In the days leading up to the exam, I received numerous calls, texts, and emails, from some of the women describing the intensity of their preparation. It’s a lot of work to memorize the laws of meat and milk, of kashering a kitchen, and how to keep it kosher. But despite the difficulty, nine very brave women took that exam and I’m happy to announce that they all passed.
I’d venture to say that they all feel pretty good about themselves. Because you worked hard on a goal, and more specifically, you worked hard on a spiritual goal, on doing something for G-d.
I know I feel happy. A year ago, right before Rosh Hashana I described to all of you my goals for the shul and one of them was high level Torah learning for women. This class and that test is a spiritual goal of mine and I know that it brings me great joy.
Let’s take a moment to acknowledge those women:
Shayndee Lasson, Yael Friedman, Channah Rothchild, Lisa Friedman, Faige Bauman, Dina Cotton, Adriene Kozlovsky, Karyn Toso, and Shelley List.
We start a new topic after Sukkos; I invite all the women here to join us.
There’s another place in this week’s parsha that the word simcha, happiness, appears, and that is in sharing our food with others; inviting those who do not have food or do have family to partake in our blessings. Once again, contrary to the notion of running after our own happiness, the Torah encourages us to make others happy.
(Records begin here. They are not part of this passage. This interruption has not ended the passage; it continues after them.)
Calculated properties

* cuprostibite (Cu$_{2}$Sb), Pb$_{\mathrm{Sb}}$ defect, dopant: Pb, 12.5%: DFT (r2SCAN) density of states within about 0.4 eV of the Fermi level 0.286 states/eV per atom
* ScTaB$_{4}$ (scandium tantalum boride) (space group Pmmm), neutral Sc$_{\mathrm{Ta}}$ defect, periodic cell with 24 atoms: optB88-vdW density of states within about 0.4 eV of the Fermi level 0.151 states/eV per atom
* alpha-Ta2C (space group P-3m1): DFT (LDA) density of states within about 0.4 eV of the Fermi level 0.320 states/eV per atom
* Hf$_{5}$TiN$_{6}$ (hafnium titanium nitride) (space group P4/mmm), Zr$_{\mathrm{Hf}}$ defect (site 1 of 3), dopant: Zr, 20%: DFT (PBEsol) density of states within about 0.4 eV of the Fermi level 0.338 states/eV per atom
* Fe2CoNi (space group P4/mmm), Ga substituting for Co, 12.5% Ga: DFT (LDA) density of states within about 0.4 eV of the Fermi level 1.275 states/eV per atom, spin polarisation near the Fermi level 2.44 %, net spin moment of the cell 46.71 μB, largest spin moment on one atom 2.160 μB
* ZrTiN$_{2}$ (zirconium titanium nitride) (space group R$\bar{3}$m): optB86b-vdW density of states within about 0.4 eV of the Fermi level 0.373 states/eV per atom
* NbWSe4 (space group P-6m2), neutral Se vacancy (next to 3 W), 24-atom cell: rVV10 (remark: doubtful) density of states within about 0.4 eV of the Fermi level 0.488 states/eV per atom
* L12 YPt3 (space group Pm-3m), neutral Pt vacancy, 32-atom cell: DFT (PBEsol) density of states within about 0.4 eV of the Fermi level 0.568 states/eV per atom
* rock-salt ThN (space group Fm-3m), S substituting for N, 1 in 16: DFT (r2SCAN) density of states within about 0.4 eV of the Fermi level 0.433 states/eV per atom
* Ti$_{2}$CN (space group P4/mmm), Ge$_{\mathrm{C}}$ defect, 1/8 substitution: vdW-DF2 density of states within about 0.4 eV of the Fermi level 0.352 states/eV per atom
* Pt-Ni-Al compound Pt$_{3}$NiAl$_{4}$ (space group R3): revPBE (remark: doubtful) density of states within about 0.4 eV of the Fermi level 0.200 states/eV per atom
* Ag-Cu-Al compound AgCuAl (space group Imm2), neutral Al$_{\mathrm{Cu}}$ defect, periodic cell with 27 atoms: r²SCAN+D4 density of states within about 0.4 eV of the Fermi level 0.210 states/eV per atom
* CoNi$_{3}$O$_{6}$ (cobalt nickel oxide) (space group R3): DFT (PBE) density of states within about 0.4 eV of the Fermi level 0.510 states/eV per atom, spin polarisation near the Fermi level 44.41 %, largest spin moment on one atom 1.007 μB, energy of mixing from Ni2O3 and Co2O3 in the R-3c structure -8.810 meV/atom
* Hf₂SSeTe₂ (space group #156), Fᵢ⁰ center, 24-atom host supercell: PBE+D3(BJ) density of states within about 0.4 eV of the Fermi level 0.191 states/eV per atom
* Ti$_{2}$NbVN$_{4}$ (titanium niobium vanadium nitride) (space group Pmmm), H$_{\mathrm{N}}$ defect (next to 2 Nb and 4 Ti), dopant: H, 25%: DFT (PBEsol) density of states within about 0.4 eV of the Fermi level 0.525 states/eV per atom
* Al$_{3}$N$_{2}$P (space group P3m1), Cd$_{\mathrm{Al}}$ defect (next to 1 N), dopant: Cd, 16.7%: AM05 density of states within about 0.4 eV of the Fermi level 0.167 states/eV per atom
* ε-HfH$_{2}$ (space group I4/mmm), neutral Hf$_{\mathrm{i}}$ defect, periodic cell with 24 atoms: DFT (PBE) density of states within about 0.4 eV of the Fermi level 0.254 states/eV per atom
* LaYCu$_{2}$Sb$_{4}$ (lanthanum yttrium copper antimonide) (space group P4mm), neutral B$_{\mathrm{i}}$ defect, periodic cell with 32 atoms: DFT (PBE) density of states within about 0.4 eV of the Fermi level 0.255 states/eV per atom
* Co$_{3}$NiSi$_{8}$ (cobalt nickel silicide) (space group Pm$\bar{3}$m), In$_{\mathrm{Si}}$ defect, 1/16 substitution: DFT (r2SCAN) density of states within about 0.4 eV of the Fermi level 0.292 states/eV per atom
* TiFe$_{6}$Ge$_{6}$ (titanium iron germanide) (space group P6/mmm), Si$_{\mathrm{Ge}}$ defect (site 1 of 3), dopant: Si, 5.56%: WC density of states within about 0.4 eV of the Fermi level 0.843 states/eV per atom, spin polarisation near the Fermi level -15.58 %, net spin moment of the cell 35.53 μB, largest spin moment on one atom 1.958 μB
* Ta$_{3}$C$_{2}$Si (space group P6$_{3}$/mmc): PBE+SOC density of states within about 0.4 eV of the Fermi level 0.450 states/eV per atom
* Hf3ZrC2N2 (space group Pmm2), neutral N vacancy (next to 6 Hf), 32-atom cell: DFT (r2SCAN) density of states within about 0.4 eV of the Fermi level 0.218 states/eV per atom
* TaNbN (tantalum niobium nitride) (space group Cm), Sn$_{\mathrm{Nb}}$ defect (site 2 of 2), dopant: Sn, 16.7%: DFT (PBEsol) density of states within about 0.4 eV of the Fermi level 0.395 states/eV per atom
* Hf2Ta3Nb3C8 (space group P1), neutral C vacancy (site 5 of 8), 32-atom cell: DFT (PBE) density of states within about 0.4 eV of the Fermi level 0.317 states/eV per atom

And wouldn’t you know, giving to others is actually one of the greatest keys to happiness. In a series of studies that took place in Northwestern and the University of Chicago, participants were given five dollars daily. Half the group was asked to spend the money on themselves, and half the group was asked to spend the money on others. Those in the first group, the group that spent the money on themselves, described their happiness level decreasing with every consecutive day. Those who gave the money to others described the opposite – an increase in happiness.
Did you know that there are fourteen Yom Tov and Shabbos meals over the course of a few weeks? That’s a lot of time to be eating alone. Or, it’s a lot of time for all of us to be experiencing genuine joy. The choice is ours.
Simcha, in Judaism, is the loftiest of emotions. It is, as I spoke about two weeks ago, one of the prime themes of this holy month of Elul. We attain true simcha, true joy, not sunbathing on the beach drinking a pina colada – though that’s important from time to time, but in service, in service of others and in service of G-d.
We are two weeks away from Rosh Hashana. What spiritual goals do you have for the year ahead? How will you share what you have with others? In what way will your spiritual accomplishments bring you joy in the year 5884?